Teenagers who are learning to drive — and their parents — would face a longer road to a driver’s license, under a tough new teen-driver safety law proposed in the Legislature.

Parents of teens with a driving learner’s permit would be required to take a teen driver-orientation course, and the teenagers themselves would have to practice driving for up to 100 hours, under the bill sent to the state Assembly.

The bill would also lengthen the current six-month driver permit phase to one year, giving New Jersey one of the strictest teen driver safety laws in the nation.

The bill advanced today by the Assembly Transportation Committee in an 8-0 vote would build on previous teen driver safety efforts, such as decals signifying the driver is under 18, and a limit of one passenger.

The decal provision was part of Kyleigh’s Law, named for Kyleigh D’Alessio, a 16-year-old honor student from West Morris Central High School who died in a December 2006 crash that also killed the teenage driver.

The bill would toughen requirements for both teenage drivers with permits and for their parents or guardians.

It would mandate 16-year-old permit holders to have 50 hours of “practice driving,” in addition to the six hours of professional driver training that current law requires.

New drivers aged 17 or older are not required to take the six hours of professional training, and the bill would not mandate it, either. But they would be required to take 100 hours of practice driving — or be given the option of taking six hours of professional driving instruction and 50 hours of practice.

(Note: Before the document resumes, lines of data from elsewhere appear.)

Calculated properties

| crystal | space group | case | theory | remark | result |
|---|---|---|---|---|---|
| C | Fd3̄m, cubic | relaxed [100] tensile loading at a fixed hydrostatic pressure of 4 GPa, with the pressurized crystal as the stress and strain reference | HSE06 on r²SCAN geometries | past the first instability in r2SCAN; on a coarse k-mesh that may miss the band edges | bandgap at the r2SCAN peak stress 0.87 eV |
| interstitially incorporated Cu in amorphous Zr₆₁Ni₃₉ | - | initial guess: largest voids, structure relaxed, mean across sites | RPBE on r²SCAN geometries | not checked against measurements; a learned potential made the glass; some hops end in hardly any well | formation energy of the saddle-point configuration of the lowest-barrier hop, with μ_Cu = E(bulk Cu) 0.64 eV |
| bare Cu(111) slab | - | surface Cu atom (bonded to 9 Cu, and to Cl of the adsorbate; 0.1 Å above the adsorbate-free surface's top heavy atom; one of 2 alike) beside intact adsorbed SbCl3, adsorbed at an areal density of 1.14/nm² | r²SCAN+rVV10 | at best metastable, as a reacted form is lower | shortest Cu–Cu bond 2.51 Å; length of the longest copper–copper bond 2.58 Å; Cu–Cl(ads) bond length 2.53 Å |
| the gas-phase dissociative electron attachment e⁻ + SbH2(NCO) → SbH2 + NCO⁻ | - | - | r²SCAN-D4//ωB97X-D3(BJ) | not checked against measurements | thermochemical threshold at 0 K -0.30 eV |
| Ru1 Si1 | Pm3̄m, cubic | point defect Al_Ru | RPBE + defect scattering theory | not checked against measurements | dρ_0/dc (c → 0) 3.63 μΩ cm per at.% |
| third intermediate in the aqueous cleavage of the Si-O bond of SiF2-O in the ring SiF2O(SiH2O)4 (a cluster model of SiO2) by acid hydrolysis with H3O⁺ | - | 3 further explicit waters, etchant at 1 mol/L, associative path; at this point: adduct | B3LYP-D4/C-PCM | - | d(Si–O) for the bond to the leaving group 1.917 Å |
| initially bare Si(100), with buckled dimers (p(2×2)), after adsorbing 13.5 Br per nm² | - | 1.18 nm² cell | r²SCAN+rVV10 | a rebuilt layer, which a real surface needn't reach | total number of ruptured back bonds in the cell 9 |
| aqueous cleavage of the Si-O bond of Si(OH)3-OAl(OH)3⁻ (a cluster model of a silicate of Al) by F⁻ | - | with 3 extra explicit water molecules and 1 M etchant, via an associative route other than the lowest route identified | r²SCAN-D4/SMD//B3LYP-D4 | this method missed its lab check; continuum solvation is poor at so high a charge; the metal has fewer neighbors than in many solids, so may react far more easily than its film; the metal may hold too few waters; forms with a further bridge, which can be much lower, were left out | Gibbs energy of activation at 25 °C taken as the largest increase from the reactants or any preceding minimum 89.4 kJ/mol |
| α-phase Al₂O₃(0001) surface after hydroxylation, with an areal density of bridging OH of 15.3 nm⁻² | - | reaction O-H* + SiH(NMe2)3 → O-SiH(NMe2)2* + HNMe2 (first ligand exchange), 1.37 nm² simulation cell | r²SCAN+rVV10 | this method missed its lab check on barriers | ETS relative to separated reactants 0.68 eV; Ea,rev (from adsorbed products) 1.81 eV |
| F_i in a-In-Ga-Zn-O (In:Ga:Zn = 4:1:1) | - | fluoride site at q = -1, F–In bond lengths 2.09 and 2.13 Å, Fermi level at the CBM, referenced to ½F₂ | hybrid DFT (HSE06) | a learned potential made the glass; not checked against measurements; one site in one model | E^f (q = -1) -3.41 eV |
| amorphous HfO₂ with 6.7×10¹⁴ OH/cm² | - | dichlorobis(cyclopentadienyl)hafnium adsorbed on a full inhibitor layer of bis(dimethylamino)dimethylsilane (bound by SiMe2(NMe2)2 + H* → SiC4H12N* + C2H7N; 1.7 per nm²), less one molecule per cell,, 1.19 nm² periodic slab model | ωB97M-V//r²SCAN+rVV10 | not checked against measurements; one patch of a glass that a learned potential made | adsorption energy for molecular (undissociated) adsorption, negative if favorable -1.46 eV |
| melt-quenched amorphous InGaZnO₄ (quench rate 270 K/ps) | - | Ga atom (bonded to 5 O at 1.84 to 2.11 Å), defect-free, melt-quenched sample 4 | r²SCAN with semicore states | such values missed their lab check; a learned potential made the glass | C_Q(⁷¹Ga) -20.9 MHz |
| regular Si-Si bond with added 2 H near the interface of Si4O5N2 on Si(001) | - | 1.0 Å from interface 1 on the Si side | DFT (r2SCAN) | one site in one model; not checked against measurements | EB (positive = exothermic binding) from 2 atomic H, same charge +2 on both sides of the reaction 5.84 eV; EB (positive = exothermic binding) from 2 atomic H, same charge 0 on both sides of the reaction 4.73 eV; binding energy (positive if bound) relative to 2 free H atoms (Fermi level at the VBM of Si) 4.73 eV; binding energy (positive if bound) relative to 2 free H atoms (Fermi level at mid-gap of Si) 4.73 eV; binding energy (positive if bound) relative to 2 free H atoms (Fermi level at the CBM of Si) 4.73 eV |
| amorphous 1:3:2 indium-gallium-zinc oxide | - | H atom (of a hydroxyl; nearest O at 0.967 and 2.35 Å; its O has Zn at 2.03 Å (which has 5 O), In at 2.11 Å (6 O), Zn at 2.23 Å (6 O)) at interstitial H (charge +1; as a hydroxyl; nearest metals Zn at 2.4 Å, In at 2.4 Å, Zn at 2.5 Å, Zn at 2.7 Å and Zn at 2.7 Å) | DFT (r2SCAN) | such values missed their lab check, which had only other elements; a learned potential made the glass | ²H quadrupolar coupling constant (C_Q) 0.297 MHz; electric-field-gradient (EFG) asymmetry η 0.05 |
| isolated neutral K–Re atom pair | - | pair potential normalized to the Coulomb repulsion of the bare nuclei, lowest electronic state obtained | scalar-relativistic r²SCAN | not checked against measurements | screening function at r = 0.3 Å 0.120; screening function at r = 0.35 Å 0.0933; screening function at r = 0.4 Å 0.0734; screening function at r = 0.45 Å 0.0580; screening function at r = 0.5 Å 0.0463; screening function at r = 0.6 Å 0.0307 |
| electron-induced loss of a singly charged hydrogen cation from gas-phase CoH(CO)₄ leaving neutral Co(CO)₄ and 2 free electrons | - | - | B2GP-PLYP-D3(BJ)//ωB97X-D3(BJ) | not checked against measurements; the double hybrid and the other functionals disagree; spin-contaminated | thermochemical threshold at 0 K 17.55 eV |
| α-AlF₃ | R3̄c, rhombohedral | point defect Tiᵢ | hybrid DFT (HSE06) | a lower state may be missing; the guest may have taken a host atom's site; less sure for a partly filled d or f shell; the carriers may be the host's own; a charge may not be stable; the host's gap may be too narrow; this method missed its lab check | ε(3+/4+) − Ev 1.81 eV; Ec − ε(3+/4+) 8.73 eV |
| I in place of one Si atom in the top plane of the Si-terminated NbSi2(10-12) surface | - | I relaxes off the site | r²SCAN+rVV10 on rescaled rev-vdW-DF2 geometries | the same calculation in rev-vdW-DF2 missed its lab check on pure metals | energy to replace one silicon atom with iodine, referred to gaseous HI less half a molecule of H₂ and to solid silicon -1.31 eV; segregation energy E_seg with respect to the same type of site at a depth of 4.1 Å (negative if this site is favoured) -4.59 eV |
| β-Si₃N₄(0001) (6.0 NH₂/nm², 6.0 NH/nm²) | - | N atom (in BClH2N; bonded to 2 H and B; donating an H bond to N) of the adsorbed product of the step N-BCl2* + NH3 → N-BCl(NH2)* + HCl (earlier: BCl3 binds at N-H and loses Cl as HCl), adsorbed at an areal density of 0.67/nm² | PBEsol ΔSCF on r²SCAN+rVV10 geometries | not checked against measurements; the product may have lower forms | N 1s binding energy shift relative to N bonded to 3 H in gas-phase NH₃ -3.02 eV |
| gas-phase reaction MnCp(CO)2(py) → MnCp(CO)(py) + CO | - | py: pyridine | PBE0-D3(BJ) | this method missed its lab check; a ground state's spin is unsure | bond dissociation enthalpy (BDE) at 298 K 153.3 kJ/mol; ΔS_rxn at 298 K and 1 bar 184 J/(mol K) |
| a parallel bilayer of MoSe2 in AbA AbA stacking | - | at -1% biaxial strain, sites lettered from the bottom, anions in capitals | r²SCAN+rVV10 | not checked against measurements | energy relative to AbA BcB stacking 68.82 meV per unit cell; vdW gap d_vdW (atomic plane to atomic plane) 3.869 Å |
| the gas-phase ion-pair formation e⁻ + CrF3 → CrF2⁺ + F⁻ + e⁻ | - | - | CCSD(T)//ωB97X-D3(BJ) | not checked against measurements | thermochemical threshold at 0 K 11.17 eV |
| niccolite (NiAs) | - | after r2SCAN structural relaxation | LAK | the lattice has imaginary phonons at 295 K in one or more functionals | product of bulk resistivity and electron mean free path for current along a, with constant mean free path 9.43 ×10⁻¹⁶ Ω m²; resistivity–mean free path product for transport along c, constant-λ approximation 8.02 ×10⁻¹⁶ Ω m²; product of bulk resistivity and electron mean free path ρ0λ (constant λ, conductivity averaged over directions) 8.91 ×10⁻¹⁶ Ω m² |
| gas-phase negative ion formation via e⁻ + PF₅ → PF₄ + F⁻ | - | - | CCSD(T)//ωB97X-D3(BJ) | not checked against measurements | thermochemical threshold at 0 K 2.35 eV |
| methyl-functionalized amorphous SiO₂ (model of SiOCH) with 2.8 Si-CH₃/nm² and 1.4 OH/nm² | - | reaction O-H* + HfCp(NMe2)3 → O-Hf(C5H5)(NMe2)2* + HNMe2 (HfCp(NMe2)3 = (cyclopentadienyl)tris(dimethylamido)hafnium), 1.45 nm² periodic slab model | r²SCAN+rVV10 | one patch of a glass that a learned potential made; the slab may have a lower form | length of the new Hf-O bond in the product 1.99 Å |
| Ga₂O₃ in the amorphous phase | - | O atom (bonded to 3 Ga; 2.76 Å from the defect) at an O vacancy holding one H (charge +1; as H on metal; the missing O was bonded to 3 Ga; nearest metals Ga at 1.7 Å, Ga at 1.9 Å, Ga at 2.1 Å, Ga at 3.3 Å and Ga at 3.4 Å) | DFT (r2SCAN) | such values missed their lab check; a learned potential made the glass | C_Q (e²qQ/h) of ¹⁷O 5.91 MHz; electric-field-gradient (EFG) asymmetry η 0.38 |
| 2H-WSe₂ | - | point defect P_Se | r²SCAN+rVV10 with HSE06 band edges + a hydrogenic model with r²SCAN's band mass | this method missed its lab check | ε(1-/0) − Ev 0.09 eV; Ec − ε(1-/0) 1.41 eV |
| fluorinated wurtzite ZnO(10-10), with 11.9 F per nm² | - | surface Zn atom (bonded to 3 O and F, and to O of the adsorbate; 2.5 Å below the adsorbate-free surface's top heavy atom) beside reacted HCOOH (split into CHO2 (on Zn) and H (on O)), adsorbed at an areal density of 0.75/nm² | r²SCAN ΔSCF on r²SCAN+rVV10 geometries | its lab check passed, but had no case like this; the surface is metastable, as it has a lower form; its calibration, in a metal, may not carry over; other products may be lower | Zn 2p3/2 XPS binding energy referred to the vacuum level of the surface before adsorption and calibrated to a single measured peak 1028.40 eV |
| amorphous Ga-Zn oxide (Ga:Zn = 1:2) | - | O atom (bonded to 4 Zn; 3.41 Å from the defect) at an O vacancy (charge 0; the missing O was bonded to 1 Ga and 3 Zn; nearest metals Zn at 1.5 Å, Ga at 1.7 Å, Zn at 2.0 Å, Zn at 3.1 Å and Zn at 3.2 Å) | DFT (r2SCAN) | such values missed their lab check; a learned potential made the glass | C_Q (e²qQ/h) of ¹⁷O 2.91 MHz; electric-field-gradient (EFG) asymmetry η 0.56 |
| bare Ru(0001) | - | full inhibitor layer of 1,3-diisopropylimidazol-2-ylidene (bound by IiPr → C9H15N2* + ½ H2), 1.57 nm² cell, 1.9 molecules per nm² | r²SCAN+rVV10 | - | mean nitrogen-ruthenium bond length to the surface 2.21 Å; mean carbon-ruthenium bond length to the surface 2.23 Å; mean net Bader charge of the largest adsorbed fragment per molecule -0.70 e; change in surface dipole moment per simulation cell from the uninhibited surface (positive when its positive end faces outward) 2.19 e Å |
| the reaction Al(CH3)3F* + MoO2F* → Al(CH3)2F* + MoO2(CH3)F* on Mo(110) | - | - | harmonic transition-state theory on rev-vdW-DF2 | this method missed its lab check on barriers; a pose with a barely broken bond is lower; close to its periodic image, so may depend on the cell's size; only an estimate, as no saddle converged | log10 of the backward rate constant in site⁻¹ s⁻¹ at 300 °C and unit coverages 6.4 |
| ZrO₂ in the tetragonal P42/nmc phase with 6.25% titanium substitution on the cation sublattice | - | in-plane lattice fixed to the polar phase's (111) plane at -1% biaxial strain, most stable orientation of this phase, one Zr₃₀Ti₂O₆₄ special quasirandom structure | DFT (r2SCAN) | the same calculation in r2SCAN+rVV10 missed its lab check; the tetragonal cell is distorted, and is tetragonal only on average | mean static k value at fixed strain 52.4; strain-clamped static relative permittivity normal to the film, c axis at about 55° to the normal 63.5; lowest principal clamped static permittivity ε^S 18.8; intermediate principal static dielectric constant at constant strain 53.2; highest principal static k value at fixed strain 85.1 |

The practice-driving hours would be logged by parents, or a supervising adult driver, under an “honor system,” which would be one of the topics explained in a teen driver orientation course parents would have to take.

(Source: NJ Star Ledger)

One Response

  1. “Parents of teens with a driving learner’s permit would be required to take a teen driver-orientation course”. I believe this is unconstitutional, because it violate equal protection under the law.